Canada seems to have committed to scrapping its national no-fly list in favour of a harmonized list with the U.S. I say "seems to" but this implies they will merge the lists:

- Use a common approach to screening methodologies and programs, including pretravel screening and targeting, "board/no-board" perimeter screening and decision processes, and technology;

- Share relevant, reliable and accurate information within the legal and privacy regimes of both countries, such as information contained in biographic and biometric national-security watch lists, certain traveller criminal-history records and immigration violations...

- Share risk-assessment/targeting scenarios and enhance real-time notifications regarding the arrival of individuals on U.S. security watch lists;

- Provide access to information on those who have been removed, or who have been refused admission to, or a visa from, either country, as well as those who have been removed from their respective countries for criminal reasons; and

- Implement a systematic and automated biographic information-sharing capability by 2013 and biometric information-sharing capability by 2014 to reduce identity fraud and enhance screening decisions, and in support of other administrative and enforcement actions.

These are general requirements. They don't begin and end at the land border. It's like establishing an European Union-style security zone only with a country with no privacy protections, no equivalent to the privacy commissioner, and where the current President has interpreted the government's powers under the PATRIOT ACT much more broadly than even Bush did. This may be difficult to believe, but it could be worse for Canada to be pursuing deeper integration with the U.S. under this Democratic president than under the neo-conservative Republican predecessors.
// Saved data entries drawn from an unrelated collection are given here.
# Learned estimates of DFT results (not simulated directly)

## Ba6La4BeSb8P2 [P212121]
ML-r²SCAN results
remark: without LO-TO splitting
maximum zone-center phonon frequency (no LO-TO splitting): 480 cm^-1

## Na2BaMo2O8 [C2/c]
ML-r²SCAN results
remark: without LO-TO splitting
maximum zone-center phonon frequency (no LO-TO splitting): 931 cm^-1

## SrY4Si5O17 [P-6m2]
ML-r²SCAN results
remark: without LO-TO splitting
maximum zone-center phonon frequency (no LO-TO splitting): 1111 cm^-1

## rhombohedral AuW$_{4}$Nb$_{8}$Ti$_{2}$Se$_{26}$ [R3m]
ML-r2SCAN+rVV10 results
remark: without LO-TO splitting
maximum zone-center phonon frequency (no LO-TO splitting): 327 cm^-1

## Cu2CaTiO4 [P2/m]
ML-r2SCAN+U results
remark: without LO-TO splitting
maximum zone-center phonon frequency (no LO-TO splitting): 735 cm^-1

## monoclinic FeK$_{2}$O$_{3}$ [C2/c]
ML-r2SCAN+U results
remark: without LO-TO splitting
maximum zone-center phonon frequency (no LO-TO splitting): 758 cm^-1

## orthorhombic Nb$_{2}$TaKGe$_{3}$O$_{13}$ [Pnma]
ML-r²SCAN results
remark: without LO-TO splitting
maximum zone-center phonon frequency (no LO-TO splitting): 983 cm^-1

## trigonal ZrHfLa$_{2}$Sb$_{2}$O$_{12}$ [P$\bar{3}$1c]
ML-r²SCAN results
remark: without LO-TO splitting
maximum zone-center phonon frequency (no LO-TO splitting): 710 cm^-1

## cubic NbAu$_{3}$Te$_{4}$ [P$\bar{4}$3m]
ML-r2SCAN+rVV10 results
remark: without LO-TO splitting
maximum zone-center phonon frequency (no LO-TO splitting): 225 cm^-1

## monoclinic Zr$_{2}$MgSr$_{3}$O$_{8}$ [C2/c]
ML-r²SCAN results
remark: without LO-TO splitting
maximum zone-center phonon frequency (no LO-TO splitting): 740 cm^-1

## monoclinic MoBi$_{24}$Sb$_{7}$Te$_{48}$ [Cm]
ML-r2SCAN+rVV10 results
remark: without LO-TO splitting
maximum zone-center phonon frequency (no LO-TO splitting): 176 cm^-1

## Pr2Zr2O7 [Fd-3m]
ML-r²SCAN results
remark: without LO-TO splitting
maximum zone-center phonon frequency (no LO-TO splitting): 750 cm^-1

## monoclinic Ra$_{7}$SiHg$_{2}$Se$_{11}$ [C2]
ML-r²SCAN results
remark: without LO-TO splitting
maximum zone-center phonon frequency (no LO-TO splitting): 379 cm^-1

## monoclinic V$_{3}$Br$_{4}$N$_{2}$O$_{9}$ [P2$_{1}$/m]
ML-r2SCAN+U results
remark: without LO-TO splitting
maximum zone-center phonon frequency (no LO-TO splitting): 1480 cm^-1

## monoclinic ZnTa$_{4}$CaO$_{12}$ [C2/m]
ML-r²SCAN results
remark: without LO-TO splitting
maximum zone-center phonon frequency (no LO-TO splitting): 913 cm^-1

## PbIn2Se4 [P-1]
ML-r2SCAN+rVV10 results
remark: without LO-TO splitting
maximum zone-center phonon frequency (no LO-TO splitting): 215 cm^-1

## hexagonal AlCuO$_{2}$ [P6$_{3}$/mmc]
ML-r²SCAN results
remark: without LO-TO splitting
maximum zone-center phonon frequency (no LO-TO splitting): 845 cm^-1

## orthorhombic AlLa$_{3}$Te$_{6}$ [P2$_{1}$2$_{1}$2]
ML-r²SCAN results
remark: without LO-TO splitting
maximum zone-center phonon frequency (no LO-TO splitting): 315 cm^-1

## orthorhombic CrSrO$_{3}$ [Pba2]
ML-r2SCAN+U results
remark: without LO-TO splitting
maximum zone-center phonon frequency (no LO-TO splitting): 775 cm^-1

## tetragonal Co$_{8}$Sr$_{3}$RaSi$_{8}$ [I4/mmm]
ML-r²SCAN results
remark: without LO-TO splitting
maximum zone-center phonon frequency (no LO-TO splitting): 435 cm^-1

## Ca2Sc3O8 [P-1]
ML-r2SCAN+U results
remark: without LO-TO splitting
maximum zone-center phonon frequency (no LO-TO splitting): 845 cm^-1

## rhombohedral BiAg$_{3}$S$_{3}$ [R3c]
ML-r²SCAN results
remark: without LO-TO splitting
maximum zone-center phonon frequency (no LO-TO splitting): 309 cm^-1

## monoclinic Ga$_{4}$GeO$_{8}$ [C2/m]
ML-r²SCAN results
remark: without LO-TO splitting
maximum zone-center phonon frequency (no LO-TO splitting): 814 cm^-1

## monoclinic Mo$_{3}$HfAlO$_{8}$ [P2$_{1}$/m]
ML-r2SCAN+U results
remark: without LO-TO splitting
maximum zone-center phonon frequency (no LO-TO splitting): 781 cm^-1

For business travellers, life may get easier. The perimeter plan wants to "Increase harmonized benefits to NEXUS members," for example. So if you are considered safe enough to get a NEXUS pass you may have more opportunities to use it. John Manley and his Canadian Council of Chief Executives were so excited about the action plan they released their statement before anyone had seen the actual perimeter deal.

Canada and the U.S. will expand the Shiprider project in which Homeland Security agents join RCMP ships on shared waterways (and vice-versa) to land-based operations, "to create integrated teams in areas such as intelligence and criminal investigations, and an intelligence-led uniformed presence between ports of entry."

On privacy, the action plan assures that "both countries are committed to protecting privacy in all the initiatives undertaken and to ensuring that information sharing is pursued responsibly and with the appropriate safeguards. To this end, as an early deliverable, Canada and the U.S. will develop a set of joint privacy protection principles to guide and inform the implementation of all initiatives in the Action Plan. Information will be shared responsibly and in accordance with the Canadian Charter of Rights and Freedoms and Canadian privacy laws."

Unfortunately there will be no involvement from the Privacy Commissioner of Canada in the development of those principles.

The Council of Canadians will be working closely with civil liberties groups, privacy experts and others over the coming weeks and months to better understand the implications of the border deal. As it says in our common statement of principles, nothing should happen without a debate. No new initiative should move ahead without adequate oversight and redress mechanisms as recommended by the Arar and Iacobucci commissions into the deportation and torture of Canadian citizens abroad.